I don’t want Ovidiu Rom to be perceived as some kind of social service ’boutique’. In the first place, it’s very difficult to maintain adequate funding for long-term self-contained projects due to “donor fatigue” and secondly, isolated projects don’t fundamentally change anything. I’m very pragmatic. If I’m going to spend my life trying to increase opportunities for poor children to rise out of abject poverty (and that IS my goal) I want to be working for real, widespread, long-term results – not just a few phenomenal success stories for the newsletter.
What’s the hardest thing about your work?
For me, it’s raising the money to keep us going. I’d much rather be designing and overseeing programmes. I love doing that, and it gives me energy – because it puts me in the field – where the need is so visible, and results can be very personal and immediate. However, our organisation, like most NGOs, lives hand-to-mouth. So I spend most of my time at my computer and meeting with prospective sponsors.
What about the poverty you see in the field. Doesn’t that get you down?
Well, when you spend all your time trying to raise money, you don’t see a lot of poverty! Seriously, when I get close to the day-to-day lives of our clients I get mad – and being mad is highly motivating.
Speaking of fundraising, the Halloween Ball has become the event of the Bucharest social calendar year, bar none. It must be an awful lot of work, but it really is the closest thing Bucharest has to a grand community effort.
Yes, I myself am amazed by it. And it’s all to the credit of the young women on our staff who put it together. The first year I managed it myself, with the help of three indispensible volunteers, your own Andrew Begg, Alexandra Tinjala, and Tara Anderson. The second year we transitioned from predominantly volunteer to predominantly staff management, and last year they were telling me what to do! We use lots and lots of young professionals as volunteers – both with the planning and with the actual execution. If I say so myself, it’s a brilliant way to get young people involved in community service.
To what extent did the Halloween Ball represent a realisation that the Romanian corporate sector would become your prime source of funding? Because prior to that, you looked to the US for funds.
Today we raise approximately 70 per cent of our operating budget from the corporate sector. Most of those contributions revolve around the ball. But it’s more than just attending a one-time event. “Major Investors” make a multi-year commitment to donate at least 30,000 euros annually. They get two tables at the ball and identification on the materials we use in projects – on things like student workbooks, teacher’s manuals, and pubic service announcements.

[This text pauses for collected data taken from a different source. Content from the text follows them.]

Relaxed structures: CaCuTeF

In CaCuTeF, a fraction x of the Cu atoms was replaced by Ag. Every composition used one cell of 16 atoms with 4 of these sites, and the atoms and the lattice relaxed.

CaCuTeF (P4/nmm), relaxed in r2SCAN (VASP):
{"group": "P4/nmm", "origin": 2, "cell": {"a": 4.07, "c": 9.12}, "sites": [["Ca", "2c", 0.25, 0.25, 0.6367], ["Cu", "2a", 0.25, 0.75, 0], ["F", "2b", 0.25, 0.75, 0.5], ["Te", "2c", 0.25, 0.25, 0.1855]]}

CaCuTeF (P4/nmm), relaxed in PBEsol (VASP):
{"group": "P4/nmm", "origin": 2, "cell": {"a": 4.034, "c": 8.996}, "sites": [["Ca", "2c", 0.25, 0.25, 0.6382], ["Cu", "2a", 0.25, 0.75, 0], ["F", "2b", 0.25, 0.75, 0.5], ["Te", "2c", 0.25, 0.25, 0.1864]]}

Ca4Cu3AgTe4F4 (I-42m), relaxed in PBEsol (VASP):
{"group": "I-42m", "cell": {"a": 5.742, "c": 18.221}, "sites": [["Ag", "2a", 0, 0, 0], ["Ca", "8i", 0.247, 0.247, 0.8177], ["Cu", "2b", 0, 0, 0.5], ["Cu", "4c", 0, 0.5, 0], ["F", "4d", 0, 0.5, 0.25], ["F", "4e", 0, 0, 0.249], ["Te", "8i", 0.2393, 0.2393, 0.5961]]}

Ca2CuAgTe2F2 (P-4m2), relaxed in r2SCAN (VASP):
{"group": "P-4m2", "cell": {"a": 4.11, "c": 9.437}, "sites": [["Ag", "1a", 0, 0, 0], ["Ca", "2g", 0, 0.5, 0.3694], ["Cu", "1b", 0.5, 0.5, 0], ["F", "1c", 0.5, 0.5, 0.5], ["F", "1d", 0, 0, 0.5], ["Te", "2g", 0, 0.5, 0.8008]]}

Ca2CuAgTe2F2 (P-4m2), relaxed in PBEsol (VASP):
{"group": "P-4m2", "cell": {"a": 4.072, "c": 9.285}, "sites": [["Ag", "1a", 0, 0, 0], ["Ca", "2g", 0, 0.5, 0.3674], ["Cu", "1b", 0.5, 0.5, 0], ["F", "1c", 0.5, 0.5, 0.5], ["F", "1d", 0, 0, 0.5], ["Te", "2g", 0, 0.5, 0.8008]]}

Ca4CuAg3Te4F4 (I-42m), relaxed in PBEsol (VASP):
{"group": "I-42m", "cell": {"a": 5.797, "c": 18.729}, "sites": [["Ag", "2a", 0, 0, 0], ["Ag", "4c", 0, 0.5, 0], ["Ca", "8i", 0.247, 0.247, 0.1848], ["Cu", "2b", 0, 0, 0.5], ["F", "4d", 0, 0.5, 0.25], ["F", "4e", 0, 0, 0.249], ["Te", "8i", 0.2396, 0.2396, 0.3983]]}

CaAgTeF (P4/nmm), relaxed in r2SCAN (VASP):
{"group": "P4/nmm", "origin": 2, "cell": {"a": 4.152, "c": 9.678}, "sites": [["Ag", "2a", 0.25, 0.75, 0], ["Ca", "2c", 0.25, 0.25, 0.6257], ["F", "2b", 0.25, 0.75, 0.5], ["Te", "2c", 0.25, 0.25, 0.2095]]}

Major Investors are also invited to attend our Advisory Board meetings. The idea is to genuinely involve them by giving as much access and input to our work as they care to have. My hope is that they will feel a real sense of ownership in our mission. So I think of the Halloween Ball as a kind of “Annual Meeting of Investors” and we try to make it informative as well as fun and fund-raising.
So, Leslie Hawke, are you as optimistic about Romania as you were in 2004 when Vivid first interviewed you?
I think Romania is currently suffering from a bad case of adolescent awkwardness. Its features no longer fit its face and its actions are sometimes curiously clumsy. One can easily jump to the conclusion that it is not going to be very attractive when it grows up. But I have faith that it will outgrow the awkwardness and that Romania will eventually become a wonderful place to live and work – and drive.